Fallen
This headline hit harder for some reason. Likely because his writings were more impactful than a number of the other pastors and Christian leaders who have succumbed to similar sins. Author and speaker Phillip Yancy, the author of What’s So Amazing about Grace?, shared that he had engaged in an eight year-long consensual affair with a married woman. Yancy himself has been married for 55 years. He resigned immediately from the ministry and left the public eye. Oddly enough, my initial response was a weird sense of relief, and it really should not have been. But in a world where the headlines continue to expose the hidden sins of pastors and Christian leaders that involve assault, coercion, and minors it is oddly different to see a headline of what appears to be a consensual affair. What is this place we have come to that these things seem far too common and largely go unspoken about? But.
God is still God. Jesus is still Jesus. Grace is still Grace.
Sin is still Sin.
Yet, there are things that come back to mind in the midst of this revelation. Yancy is sadly not the first, and very sadly, not the last that will be revealed.
Our Hope is in Christ, not Pastors
Seems obvious at first, but is it really? The cult of leadership is alive and well not just in communities, nations, and the like. It is very alive in the church. Your pastor is not the grounding of your eternal hope. Only Jesus is. Your pastor can be and is wrong at times. Maybe a lot of times. A position in the church, paid or volunteer, is not the foundation of being right. Paul had no issue with his teachings being questioned, and researched. Do you?
Our Hope is in Christ, not Churches
The localized community of believers that you are connected with is not your hope either. The church should be a place of gracious love and community. Many can become focused on doing works for God instead of doing the work God commands. It should be a place of authenticity and encouragement rather than shallowness and condemnation. Christians can often create a hierarchy of sin and ignore the “lesser” ones in their own eyes. But sin doesn’t come in hierarchy. It all stands equally condemned before God. And it is all equally atoned for at the cross. The church is a group of messed up people trying to help each other be not so messed up in Christ. The church points you to Christ, not anything or anyone else.
Our Hope is in Christ, not Denominations
So, perhaps look at this one as the church paragraph but on a much larger scale. No denomination has cornered the market on hope. Eternity is not unlocked by a membership card to a certain belief system, or theological interpretation.
Our Hope is in Christ, not Ourselves
It is really easy in the face of another person’s failure to hold our own selves up high. I am no better, more righteous, or more deserving of grace than Phillip Yancy. He is no less deserving because of his sin. My works, choices, and beliefs don’t grant me more hope in Jesus. Being a good person doesn’t give me more hope. I should be a good person because of my hope in Christ. Rightly placed, eternal hope is the catalyst to righteous living in Christ today. Righteous living doesn’t gain favor, or keep favor, it is a response to the favor already secure in Christ. You are not God. Neither am I. When I put myself in the place of God in my own heart things go horribly wrong.

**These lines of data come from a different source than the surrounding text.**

strontium thioaluminate (I-4), native Al interstitial by ML-HSE06 (remark: further charges may be stable) -> ε(1+/0) − E_v 3.84 eV
SrSc2TiS6 (P-31m), Pr substitutional on Sr by ML-r²SCAN+rVV10 with HSE06 band edges (remark: further charges may be stable; 4f levels left out) -> ε(1+/0) − E_v 1.65 eV
Cu2HgGeS4 (Pmn21), Mg substitutional on Cu by ML-DD-RSH-CAM (remark: further charges may be stable) -> ε(1+/0) − E_v 1.64 eV
CaSn3Br8 (R-3m), Te substitutional on Br by ML-HSE06 (remark: further charges may be stable) -> ε(1+/0) − E_v 0.60 eV
barium yttrium oxide (Fd-3m), Ag substitutional on Y by ML-HSE06 (remark: further charges may be stable) -> ε(1+/0) − E_v 0.71 eV
ordered Sn0.75Si0.25O2 (Immm), native O interstitial by ML-HSE06 (remark: further charges may be stable) -> ε(1+/0) − E_v 0.75 eV
Sr2Sn (Pnma), Sn monovacancy by ML-DD-RSH-CAM (remark: further charges may be stable) -> ε(1+/0) − E_v 0.52 eV
Ga2O3 (C2/m), In on O's site by ML-HSE06 (remark: further charges may be stable) -> ε(1+/0) − E_v 3.44 eV
BeGe2O5 (P-1), Fe on O's site by ML-r²SCAN with HSE06 band edges (remark: further charges may be stable) -> ε(1+/0) − E_v 3.36 eV
Ba2Bi2O5 (P21/m), S on O's site by ML-r²SCAN with HSE06 band edges (remark: further charges may be stable) -> ε(1+/0) − E_v 0.79 eV
ordered ZnTe0.75S0.25 (Pmn21), native Te interstitial by ML-r²SCAN+rVV10 with HSE06 band edges (remark: further charges may be stable) -> ε(1+/0) − E_v 0.37 eV
BiInTeS2 (P21/m), N substitutional on S by ML-HSE06 (remark: further charges may be stable) -> ε(1+/0) − E_v 0.19 eV
ZnCd3Si4Sb2P6 (Pna21), P monovacancy by ML-DD-RSH-CAM (remark: further charges may be stable) -> ε(1+/0) − E_v 0.61 eV
CaVO2(SO3)F (Pbca), F antisite on the O site by ML-DD-RSH-CAM (remark: further charges may be stable) -> ε(1+/0) − E_v 2.83 eV
silver indium sulfide (I-42d), In antisite on the Ag site by ML-DD-RSH-CAM (remark: further charges may be stable) -> ε(1+/0) − E_v 1.77 eV
KCdSb (P4/nmm), In substitutional on Cd by ML-r²SCAN+rVV10 with HSE06 band edges (remark: further charges may be stable) -> ε(1+/0) − E_v 0.35 eV
BaGeTeO6 (P-6c2), N substitutional on Te by ML-HSE06 (remark: further charges may be stable) -> ε(1+/0) − E_v 1.32 eV
MgHg2Se3 (Imm2), H interstitial defect by ML-r²SCAN+rVV10 with HSE06 band edges (remark: further charges may be stable) -> ε(1+/0) − E_v 0.96 eV
barium orthostannate (I4/mmm), N substitutional on O by ML-HSE06 (remark: further charges may be stable) -> ε(1+/0) − E_v 1.14 eV
zirconium disulfide (R-3m), H interstitial defect by ML-r²SCAN+rVV10 with HSE06 band edges (remark: further charges may be stable) -> ε(1+/0) − E_v 1.65 eV
Pa3Rh3Sb4 (I-43d), Te substitutional on Sb by ML-r²SCAN with HSE06 band edges (remark: further charges may be stable) -> ε(1+/0) − E_v 0.72 eV
Ta9VO25 (I-4), W substitutional on Ta by ML-DD-RSH-CAM (remark: further charges may be stable) -> ε(1+/0) − E_v 3.68 eV
Mg2Sn2As3P (C2), Al substitutional on Mg by ML-r²SCAN+rVV10 with HSE06 band edges (remark: further charges may be stable) -> ε(1+/0) − E_v 1.47 eV
indium antimonate (P21/c), Ni substitutional on In by ML-r²SCAN with HSE06 band edges (remark: further charges may be stable) -> ε(1+/0) − E_v 0.90 eV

It was a really incredible move by God to not put us in charge of grace. Phillip Yancy taught me that. And it still stands today. We may try to be in charge of grace, but we simply don’t have the ability to do it. And quite frankly, I am grateful that someone other than God doesn’t have control over my own hope in Christ. The things, the leaders, and the people of this world will fail us. If not now, eventually. Our hope rightly placed in Christ will sustain us through all of it. It isn’t that we all just want grace. Without it, we can be and do nothing in the world.